The three churches have always shared a minister, said Jennings Evans, 72, a retired waterman who acts as the local historian. Merging them has never been discussed, partly because Tylerton is reachable only by boat and it would be difficult for elderly residents to clamber in and out of boats every time they go to church.
And they go to church a lot -- not just on Sunday mornings but for midweek meetings and Saturday night dinners cooked by the men that feature Smith Island cake, a 12-layer confection baked by the women.
Beyond convenience, each village wants its own church as physical evidence of community.
"Most people give to the church whether they go or not," Evans said. "Don't think they could face the fact that they don't have a church rising above the town."
The smallest congregation is in Rhodes Point, connected by two miles of paved road and bridge to the largest town, Ewell. Of the three villages, Rhodes Point is the most depressed. In the last few years, it lost its restaurant and all its stores as well as its post office. Empty houses decay along its only road, which runs parallel to its channel.
On the Sunday before Christmas, 12 people prayed inside the church in Rhodes Point. Outside, more than 100 are buried in its expanding cemetery. Most of the churchgoers were elderly women, widows with hunched backs and graying hair. The pulpit, organ and front of the church were flooded with red poinsettias donated by church members honoring loved ones who have passed away.
It would be logical to merge the Rhodes Point church with the Ewell church, since they're so close together and connected by a paved road.
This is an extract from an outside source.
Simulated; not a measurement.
{"formula": "LaPO4", "space_group": "P2_1/c", "property": "an insulator's gap by self-consistent GW, the same whatever the starting functional", "method": {"name": "QSGW, starting from the crystal as relaxed in r²SCAN", "program": "VASP 6.6.1; our DFT code", "as_run": ["QSGW, by VASP on top of our DFT code's G₀W₀, on the structure that r²SCAN relaxed in our DFT code, without spin–orbit coupling or phonons. Starting from HSE06, the levels and orbitals are iterated in both G and the screening."], "by_quantity": ["band gap, least direct gap: QSGW"], "in_general": "Quasiparticle self-consistent GW iterates the levels and orbitals until they reproduce themselves, so it doesn't depend on the starting functional. Its screening lacks the attraction between electrons and holes and is too weak, so its gaps were 0.55 eV wider than measured ones on average over 154 crystals (Großmann and colleagues, 2025). Spin–orbit coupling and phonons, which both narrow gaps, are left out. Our DFT code calculates the first step and VASP the further cycles. Our own scripts extrapolate the first step in plane waves and k-points, add the cycles' change, corrected for their coarse mesh, and interpolate onto denser bands."}, "notes": ["QSGW, by VASP on top of our DFT code's G₀W₀, on the structure that r²SCAN relaxed in our DFT code, without spin–orbit coupling or phonons. Starting from HSE06, the levels and orbitals are iterated in both G and the screening."], "structure": {"cell": {"a": 6.511, "b": 7.098, "c": 8.299, "beta": 126.42}, "sites": [["La", "4e", 0.1818, 0.16, 0.2826], ["P", "4e", 0.3078, 0.6637, 0.1953], ["O", "4e", 0.1172, 0.6694, 0.6194], ["O", "4e", 0.1959, 0.5078, 0.2507], ["O", "4e", 0.3292, 0.6074, 0.0264], ["O", "4e", 0.4187, 0.215, 0.1291]], "relaxed_in": "r²SCAN", "starting_structure": "a measured one from the Crystallography Open Database"}, "values": {"band_gap_by_QSGW_in_eV": 9.92, "least_direct_gap_by_QSGW_in_eV": 10.12}, "notes_on_the_results": {"notes": ["Band gap by QSGW: 9.92 eV, indirect, from the zone-boundary point k = (0.5, 0, 0) to the zone-boundary point k = (0.5, 0.5, 0). The least direct gap is 10.12 eV, at Γ. Here k is in the reciprocal axes of the conventional cell.", "Between the two edge states HSE06 gives a gap of 7.57 eV, one step of GW from it gives 10.18 and QSGW gives 9.92."], "on_the_method": {"caveats": ["The numerical error is about ±0.25 eV, its largest part from interpolating between the mesh's k-points."], "uncertainty_of_the_calculation": {"band gap": "0.25 eV"}}}, "run_times": {"this_calculation": ["Our DFT code, G₀W₀@HSE06 quasiparticle energies with their ground state (24 atoms, 8 k-points, 781 bands, 100 eV screening cutoff): 2.0 h on 4 vCPUs (AMD EPYC).", "Our DFT code, G₀W₀@HSE06 quasiparticle energies with their ground state (24 atoms, 20 k-points, 781 bands, 100 eV screening cutoff): 37 min on 16 vCPUs (Intel Xeon).", "Our DFT code, G₀W₀@r²SCAN quasiparticle energies with their ground state, 3 runs (24 atoms, 2 k-points): from 75 s (781 bands, 100 eV screening cutoff) to 9.0 min (1,565 bands, 165 eV screening cutoff) on 4 vCPUs (Intel Xeon), summing to 13 min.", "Our DFT code, G₀W₀@r²SCAN quasiparticle energies with their ground state (24 atoms, 2 k-points, 3,018 bands, 260 eV screening cutoff): 26 min on 16 vCPUs (Intel Xeon).", "Our DFT code, r²SCAN single point with band energies, 2 runs (24 atoms, 36 k-points): 8 s (bands at 2 k-points) and 21 s (bands at 8 k-points) on 4 vCPUs."]}}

But the congregants at the smaller church cling to it like a lifeboat in the bay.
"This is our community, and the people who built this church, they mean a lot to us," said Marlene Marsh, a 60-year-old widow who lives in a trailer a few doors down from the church. The church survives by throwing a homecoming celebration in the fall, where it collects thousands of dollars from people who once lived in Rhodes Point and come back to visit.
Since Edmund came to Smith Island a little over two years ago, he's counted five births and 12 deaths. Against a backdrop of disintegration, he tries to emphasize a message of new life and hope, especially at Christmas. The minister hooked up a public address system to the Ewell church and is broadcasting Bing Crosby Christmas standards this week. "White Christmas" can be heard throughout the village and its harbor.
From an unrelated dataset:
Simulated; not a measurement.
{"formula": "BaSn(OH)6", "space_group": "P2_1/c", "property": "elastic stiffness", "method": {"name": "r²SCAN, from the stresses under strains of about 1% with the atoms relaxed, at 0 K", "program": "dft", "known_error": "In our tests of r²SCAN on semiconductors and insulators without moments, the bulk modulus was typically 6% from the measured one (167 crystals), and the shear modulus 4%, mostly too high (57)."}, "notes": ["The constants are the independent ones, in Voigt's notation, with x along a and y in the plane of a and b.", "The first three moduli are a polycrystal's, as Hill's means of Reuss's and Voigt's bounds, and they give the sound speeds and the Debye temperature. The hydrostatic bulk modulus is a single crystal's, in the limit of zero pressure. The minimum conductivity is Cahill's estimate of what vibrations alone would carry in the same solid fully disordered, at high temperature, and isn't the crystal's.", "An elastically stable crystal can still have unstable vibrations.", "The values leave out spin–orbit coupling.", "The remaining notes are on the crystal's structure and ground state.", "The gap in r²SCAN is typically 20 to 30% too narrow, by our tests."], "structure": {"cell": {"a": 9.355, "b": 6.379, "c": 11.018, "beta": 118.21}, "sites": [["Ba", "4e", 0.1793, 0.0036, 0.7173], ["Sn", "2a", 0, 0, 0], ["Sn", "2d", 0.5, 0, 0.5], ["O", "4e", 0.0432, 0.5966, 0.693], ["O", "4e", 0.0902, 0.7124, 0.9807], ["O", "4e", 0.2213, 0.1486, 0.0817], ["O", "4e", 0.2872, 0.1583, 0.3944], ["O", "4e", 0.3729, 0.7167, 0.4549], ["O", "4e", 0.4941, 0.0213, 0.6885], ["H", "4e", 0.1308, 0.5121, 0.7635], ["H", "4e", 0.185, 0.729, 0.9662], ["H", "4e", 0.261, 0.2213, 0.4632], ["H", "4e", 0.3088, 0.0714, 0.1568], ["H", "4e", 0.4243, 0.6219, 0.5318], ["H", "4e", 0.4912, 0.1695, 0.7055]], "relaxed_in": "r²SCAN", "starting_structure": "a measured one from the Crystallography Open Database"}, "values": {"bulk_modulus_GPa": 43.9, "shear_modulus_GPa": 22.5, "young_modulus_GPa": 57.7, "poisson_ratio": 0.28, "elastically_stable": true, "elastic_constants_GPa": {"C11": 64.4, "C12": 29.1, "C13": 32.3, "C22": 74.4, "C23": 30.0, "C33": 76.2, "C44": 28.3, "C55": 21.3, "C66": 25.1, "C15": -0.8, "C25": 0.9, "C35": 8.1, "C46": 5.4}, "density_g_per_cm3": 4.1, "hydrostatic_bulk_modulus_GPa": 43.7, "bulk_modulus_bounds_GPa": [43.7, 44.2], "shear_modulus_bounds_GPa": [21.8, 23.2], "universal_anisotropy_index": 0.32, "bulk_over_shear_modulus": 1.95, "young_moduli_along_x_y_z_GPa": [45.8, 57.3, 53.0], "linear_compressibilities_along_x_y_z_per_TPa": [8.79, 7.29, 6.8], "longitudinal_sound_speed_km_per_s": 4.24, "transverse_sound_speed_km_per_s": 2.34, "mean_sound_speed_km_per_s": 2.61, "debye_temperature_K": 357, "minimum_lattice_thermal_conductivity_W_per_m_K": 1.0}, "ground_state": {"method": "r²SCAN", "program": "dft", "energy_above_hull_meV_per_atom": 0, "magnetic_order": "none"}, "run_times": {"this_property": ["r²SCAN relaxation in a fixed cell for the elastic constants, 9 runs (56 atoms, 36 k-points): from 57 s (5 steps) to 3.4 min (8 steps) on 16 vCPUs, summing to 14 min."]}}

For those who stay on Smith Island, faith is essential, said Ronnie Corbin, 45, the ruddy-faced son and grandson of watermen who dropped out of school after eighth grade to work on the water. "Everybody has faith in God, that he'll provide crabs and oysters that we depend on so much. That's what's really holding Smith Island together now. The faith."
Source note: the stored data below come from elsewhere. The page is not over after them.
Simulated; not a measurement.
{"formula": "Rb2ReO4", "space_group": "C2/m", "property": "band gap", "method": {"name": "HSE06, without phonons or spin–orbit coupling", "program": "dft", "known_error": "We have no test on such magnets, and in our tests on 44 magnetic insulators of 3d metals HSE06 missed the measured gap by 0.7 eV on average."}, "notes": ["Whether the gap is direct is judged in the zone of the magnetic cell, which is twice as large as the crystal's primitive cell and folds its bands.", "Spin–orbit coupling, which is left out, may change this gap.", "An atomic sphere holds only a third to three quarters of a 4d or 5d ion's spin.", "The remaining notes are on the crystal's structure and ground state.", "r²SCAN can choose the wrong magnetic order, or give one to a crystal that really has none."], "structure": {"cell": {"a": 13.171, "b": 6.303, "c": 7.742, "beta": 117.4}, "sites": [["Rb", "4i", 0.013, 0, 0.2394], ["Rb", "4i", 0.3446, 0, 0.2533], ["Re", "4i", 0.3244, 0, 0.7729], ["O", "4i", 0.1717, 0, 0.6493], ["O", "4i", 0.4176, 0, 0.6635], ["O", "8j", 0.1456, 0.2533, 0.1023]], "relaxed_in": "r²SCAN", "starting_structure": "a calculated one, made by putting other elements into a structure from the Materials Project or the Crystallography Open Database and relaxing it with the learned potential PET-OMat"}, "values": {"band_gap_eV": 2.19, "gap_type": "indirect", "least_direct_gap_eV": 2.29, "band_gap_with_spin_orbit_eV": null, "sizes_of_the_largest_moments_within_atomic_spheres_μB": {"Re": 0.3}}, "ground_state": {"method": "r²SCAN", "program": "dft", "energy_above_hull_meV_per_atom": 23, "band_gap_eV": 1.14, "band_gap_with_spin_orbit_eV": 1.11, "magnetic_order": "antiferromagnetic"}, "notes_on_the_results": {"notes": ["HSE06 with spin–orbit coupling isn't set up here for magnets. The change that the coupling makes in r²SCAN would leave a gap of 2.16 eV, but what it does to this partly filled shell there needn't hold in HSE06."]}, "run_times": {"this_property": ["HSE06 single point with band energies (28 atoms, 18 k-points, bands at 6 k-points, spin-polarised): 60 s on 32 vCPUs (Intel Xeon)."]}}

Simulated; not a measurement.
{"formula": "CsRbCd2Sb2", "space_group": "P-3m1", "property": "Bader charges", "method": {"name": "r²SCAN+rVV10, with Bader's analysis of the density", "program": "our DFT code", "known_error": "In our tests on over 100 crystals, our DFT code's and VASP's mean charges of an element differed by 0.01 e in the median, and by about 0.3 e at most, in perchlorates, where our DFT code's match a calculation with all the electrons."}, "notes": ["A Bader charge is not an oxidation state: in a salt it's usually smaller, and in an alloy it also counts how the atoms share the space.", "Our own script averages the atoms' charges, and gives any maximum of the density on a bond between two like atoms of a non-metal or metalloid to those atoms.", "The values leave out spin–orbit coupling.", "The remaining notes are on the crystal's structure and ground state.", "The ground state's two gaps alone don't show whether spin–orbit coupling has inverted the bands.", "With spin–orbit coupling a gap in r²SCAN+rVV10 is usually too narrow, unless the bands are inverted, so it needn't be nearer the real one than the gap without."], "caution": "The crystal's structure or ground state is in some doubt; see the notes after the results.", "structure": {"cell": {"a": 4.839, "c": 11.241}, "sites": [["Cs", "1a", 0, 0, 0], ["Rb", "1b", 0, 0, 0.5], ["Cd", "2d", "1/3", "2/3", 0.2628], ["Sb", "2d", "1/3", "2/3", 0.7405]], "relaxed_in": "r²SCAN+rVV10", "starting_structure": "a calculated one from the Open Quantum Materials Database"}, "values": {"mean_charges_e": {"Cs": 0.72, "Rb": 0.75, "Cd": 0.17, "Sb": -0.9}, "mean_basin_volumes_Å3": {"Cs": 41.6, "Rb": 30.2, "Cd": 30.2, "Sb": 47.8}}, "ground_state": {"method": "r²SCAN+rVV10", "program": "our DFT code", "energy_above_hull_meV_per_atom": 15, "magnetic_order": "none"}, "notes_on_the_results": {"notes": ["The remaining notes are on the crystal's structure and ground state.", "In r²SCAN+rVV10, a gap as narrow as this crystal's is often half the real one, or less."]}, "run_times": {"this_property": ["Our DFT code, r²SCAN+rVV10 single point with Bader charges (6 atoms, 243 k-points): 22 s on 4 vCPUs (Intel Xeon)."]}}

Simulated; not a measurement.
{"formula": "AgInGeTe4", "space_group": "I-4", "property": "electric field gradients and quadrupole couplings", "method": {"name": "r²SCAN+rVV10", "program": "dft", "known_error": "In our tests on 74 crystals, 83 quadrupole couplings of various elements lay typically 10% from the measured ones, and within 25% four times in five, though small ones can be far off."}, "notes": ["The gradients are for atoms at rest. Vzz is the tensor's principal value of largest size. A coupling is the size of eQVzz/h, for the isotope's tabulated quadrupole moment Q (Stone, IAEA, INDC(NDS)-0833, 2021).", "Spin–orbit coupling is left out, which can move the gradients at and beside In and Te. In our tests it moved some heavy elements' by next to nothing, and Bi's in Bi₂Se₃ by over half.", "The remaining notes are on the crystal's structure and ground state.", "r²SCAN+rVV10 puts Cu's and Ag's filled d levels too high, so such a compound's gap is typically 0.6 to 1.1 eV too narrow, and can close.", "With spin–orbit coupling a gap in r²SCAN+rVV10 is usually too narrow, so it needn't be nearer the real one than the gap without."], "caution": "Some of these results are doubtful; see the notes after them.", "structure": {"cell": {"a": 6.145, "c": 11.901}, "sites": [["Ag", "2a", 0, 0, 0], ["In", "2c", 0, 0.5, 0.25], ["Ge", "2b", 0, 0, 0.5], ["Te", "8g", 0.2054, 0.2677, 0.6329]], "relaxed_in": "r²SCAN+rVV10", "starting_structure": "a guess, made by putting other elements into another crystal's structure, and relaxing or resizing it with learned potentials"}, "values": {"sites": {"Ag": {"Vzz_1e21_V_per_m2": 2.06, "asymmetry": 0.0}, "In": {"Vzz_1e21_V_per_m2": 2.87, "asymmetry": 0.0, "Vzz_axis": "along c", "isotope": "115In", "quadrupole_coupling_size_MHz": 53.5, "highest_NQR_line_MHz": 8.92}, "Ge": {"Vzz_1e21_V_per_m2": -0.026, "asymmetry": 0.0, "isotope": "73Ge", "quadrupole_coupling_size_MHz": 0.123, "highest_NQR_line_MHz": 0.021}, "Te": {"Vzz_1e21_V_per_m2": 39.9, "asymmetry": 1.0}}}, "ground_state": {"method": "r²SCAN+rVV10", "program": "dft", "energy_above_hull_meV_per_atom": 0, "magnetic_order": "none"}, "notes_on_the_results": {"notes": ["By Löwdin's projections, In's p orbital along the axis of Vzz holds 0.58 electrons, and the two across it 0.60 each on average. These counts move charge from anions to cations, so they compare only between sites with like neighbours, and to about 0.03 electron. In our tests an imbalance of under 0.2 electron followed the gradient poorly.", "Where the asymmetry is near 1, Vzz's sign and axis say little."]}, "run_times": {"this_property": ["r²SCAN+rVV10 single point with electric field gradients (7 atoms, 200 k-points): 35 s on 4 vCPUs (AMD EPYC).", "r²SCAN+rVV10 single point (7 atoms, 200 k-points): 43 s on 4 vCPUs (AMD EPYC).", "Together these used 5.2 vCPU-minutes."]}}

Edmund wants a Somerset County grant to launch a pottery-making business for island residents. He also dreams about erecting a boardwalk in the marshland between Ewell and Rhodes Point as a way to promote ecotourism. First he'd have to clean up the open-air dump where residents discard and burn their trash.
Smith Island and others in the Chesapeake Bay are losing land quickly, due to rising sea levels along the Atlantic coast. A new study by scientists at the U.S. Geological Survey predicts that Blackwater National Wildlife Refuge on the Eastern Shore will be gone in 50 years -- earth converted to marsh.
Blackwater is roughly the same elevation and the same kind of land as Smith Island; large tracts of Smith are already soggy and uninhabitable.
The usual tenure of a minister on Smith Island is five years. Edmund hopes to stay 10 years until his retirement. "I've got some projects to see through," he said, standing on the dock in Ewell. "Hopefully, I won't be the last minister here."